Truckloads of ice and water continue to be distributed throughout the state. 600 National Guard soldiers performed health and wellness assessments, and delivered food, ice and water. 25 FEMA workers assisted individuals in communities across the state. Power crews restored electricity to more homes and businesses, decreasing the number of outages in the state. As of press time, there were still 5,915 without power in Logan County.
The same heavily forested mountains and steep, hilly terrain that give West Virginia its natural beauty are slowing thousands of workers trying to restore electricity to more than 229,000 customers who remained in the dark six days after a violent storm tore across the state.
“Ninety-nine percent of the time, that’s what makes West Virginia ‘almost heaven,’” Mon Power spokesman Todd Meyer said Thursday. “When you have a storm like this, that’s what makes it hell to restore the power. The great things run against us.”
At the same time, the state has been in a dynamic weather system, with almost daily thunderstorms that knock out customers in areas that were either already restored or that didn’t lose power after the first violent storm. The Charleston Gazette reported that about 20,000 lost power in midday storms Thursday.
As of late Thursday, about 152,300 Appalachian Power customers and 77,300 FirstEnergy customers were still without electricity.
The severe storm that tore across the state June 29 caused extensive damage to power lines and equipment. Huge metal transmission towers were crumpled, and dozens of twisting, narrow secondary roads were closed in places where travel can be slow going on a good day.
“It’s not a ‘go fix one thing and get 30,000 customers on at a time,’” Meyer said. “There’s a lot of work in different areas.
“I know of at least 477 broken poles,” he said, “and that’s pretty much unprecedented, to have that many poles in that many places. And some of the poles date back to the time that they were set by mules.”
Crews are navigating extremely difficult terrain to reach them.
“It’s more simple in the urban areas, where you have streets and sidewalks and pretty decent access to distribution lines,” Meyer said. “Where there’s crazy terrain, it’s going to take some time.”
With land lines out and many cell phones out of power, the only way to reach residents of rural outlying areas is to go door to door, Adj. Gen. James Hoyer said. Often, neighbors are taking care of each other. In one community, homes on one side of the street got their power back, so they ran extension cords across the road to their neighbors, he said.
Hoyer, who has been in the Guard for 31 years, said West Virginia has never had a statewide disaster of this magnitude. The storm affected 53 of the state’s 55 counties. Some counties were almost 100 percent without power.
Hoyer said he was irritated when he heard television news readers comparing the storm to the response failures after Hurricane Katrina.

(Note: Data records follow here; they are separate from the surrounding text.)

Calculated properties

At the HSE level, the Si0.5Ge0.5/Ge(001) interface (remark: the alloy is an ordered stand-in) shows a VBO (Si0.5Ge0.5 relative to Ge) of -0.11 eV and a CBO (Si0.5Ge0.5 relative to Ge) of -0.23 eV.
According to r²SCAN, a film of amorphous Mg0.8Ta0.2O1.3 on SiGe3 (remark: a learned potential made the glass; this method failed its lab check) has a dielectric film density of 4.536 g/cm3 and an electronic dielectric constant of the gate insulator of 3.135.
At the r²SCAN+rVV10 level, R-3m Sb(0001) on Cmcm Pd3S(001) shows a minimum distance across the interface d_min of 2.57 Å and a work function of Sb minus that of Pd3S of 0.02 eV.
At the r²SCAN+rVV10 level, a film of RuAs2(101) (Pnnm) on PrSF(001) (P4/nmm) shows an ideal work of separation (W_sep) of 0.96 J/m², a minimum distance across the interface d_min of 2.39 Å and an interface dipole potential step ΔV of 0.05 eV.
According to r²SCAN+rVV10, P4/mmm CoPt(101) on P63mc BeO(10-10) (remark: this method failed a lab check: work of separation) has an ideal work of separation (W_sep) of 1.79 J/m².
At the r²SCAN+rVV10 level, the Pd2Si(10−11)–Al(111) interface (remark: this method failed its lab check) shows a separation work of 2.66 J/m², a work of adhesion (capped at twice the metal surface energy) of 2.06 J/m² and a Young's contact angle of 0 deg.
At the r²SCAN+rVV10 with HSE06 band edges level, the Sc2O3(110) (Ia-3)/C(110) (Fd-3m) heterojunction shows a VBO (Sc2O3 relative to C) of -2.18 eV and a CBO (Sc2O3 relative to C) of -1.80 eV.
At the r²SCAN+rVV10 level, a film of Co(111) (Fm-3m) on SrHBr(001) (P4/nmm) shows a minimum distance across the interface d_min of 2.53 Å and an interface dipole potential step ΔV of 1.19 eV.
At the r²SCAN+rVV10 level, a film of CuInS2(101) (I-42d) on AgAlS2(101) (I-42d), lattice match 2 shows an ideal work of adhesion of 0.63 J/m² and a closest atomic contact across the interface of 2.25 Å.
According to r²SCAN+rVV10 with HSE06 band edges, ZnO(11-20) (P63mc) contacted by Pd4S(100) (P-421c) (remark: this method failed a lab check: a barrier's change between two metals on one substrate) has an n-type Schottky barrier height of 0.47 eV and a p-type Schottky barrier height of 2.05 eV.
At the r²SCAN+rVV10 level, Im-3m Na(110) on F-43m ZnSe(110) (remark: this method failed a lab check: work of separation) shows an ideal work of separation (W_sep) of 0.63 J/m².
At the r²SCAN level, the amorphous HfSiO4–AlSi interface (remark: a learned potential made the glass) shows a Φm of the separated electrode of 4.210 eV and an unrelaxed interfacial separation energy per unit area of 1.670 J/m².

compound; space group; system; functional; remark; result
Ga2Al5As7; Cm; neutral As interstitial, 42-atom cell, from the pure elements; DFT (LDA); doubtful: it includes the strain energy of another functional's geometry; defect formation energy 3.37 eV
V5B2P; I4/mcm, No. 140; neutral antisite phosphorus on the vanadium sublattice (14-fold site), 32-atom cell; HSE12s; -; density of states within about 0.4 eV of the Fermi level 0.329 states/eV per atom
titanium molybdenum nitride (Ti2Mo2N3); I4/mmm, No. 139; (100) slab, 4.2 Å film; DFT-r2SCAN; -; "mean distance to the nearest neighbour 2.068 Å; distance between the film's outermost nuclei 2.415 Å; shortest distance between two atoms 2.046 Å"
BaPbCr2O8; I-4; -; PET-MAD-S 1.6 (machine-learned potential); -; "highest zone-centre vibration of the computed cell 885.6 cm⁻¹; energy of mixing from BaCrO4 and PbCrO4 in the I41/a structure 6.903 meV/atom"
hafnium vanadium germanide (HfVGe); P4/nmm, No. 129; (100) slab, 7.3 Å film; r2SCAN+SOC; -; calculated band gap 0.00 eV
intermetallic Mg3RhCu2 (10-10) surface; P-3m1, No. 164; 11.4 Å film; DFT-r2SCAN; -; work function 3.70 eV
zirconium cobalt phosphide (ZrCo2P2); P-3m1, No. 164; -; SevenNet-l3i5 (machine-learned potential); -; bulk modulus 172 GPa
palladium silver oxide (Pd4AgO8); C2/m, No. 12; -; DFT-r2SCAN; -; volume 13.8 Å³/atom
rubidium lithium tungsten oxide (RbLiWO4); I-4, No. 82; (100) slab, 8.6 Å film; DFT-HSE06; -; calculated band gap 5.77 eV
ferroelectric LiNbO3; R3c, No. 161; neutral antisite lithium on the niobium sublattice, 40-atom cell, from the pure elements; DFT-PBEsol; -; defect formation energy 12.47 eV
lithium iron lead oxide (LiFePb2O6); R3, No. 146; neutral vacancy on the oxygen sublattice (next to 1 Fe and 1 Li), 40-atom cell, from the pure elements; DFT-HSE06; doubtful: it includes the strain energy of another functional's geometry; defect formation energy 0.37 eV
beryllium zinc mercury telluride (BeZn2Hg2Te5); Pm, No. 6; -; DFT-r2SCAN; -; mean electron mass 0.08 m_e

“This is absolutely nothing like it. We’re on top of this,” he said. “Do we have places where people need support that we still haven’t gotten to? I’m absolutely sure that’s the case. But to stabilize the situation when 678,000 households were initially without power, I think is significant. .. I’m pretty proud of the state of West Virginia and the way we’re handling this.”
The Associated Press contributed to this report.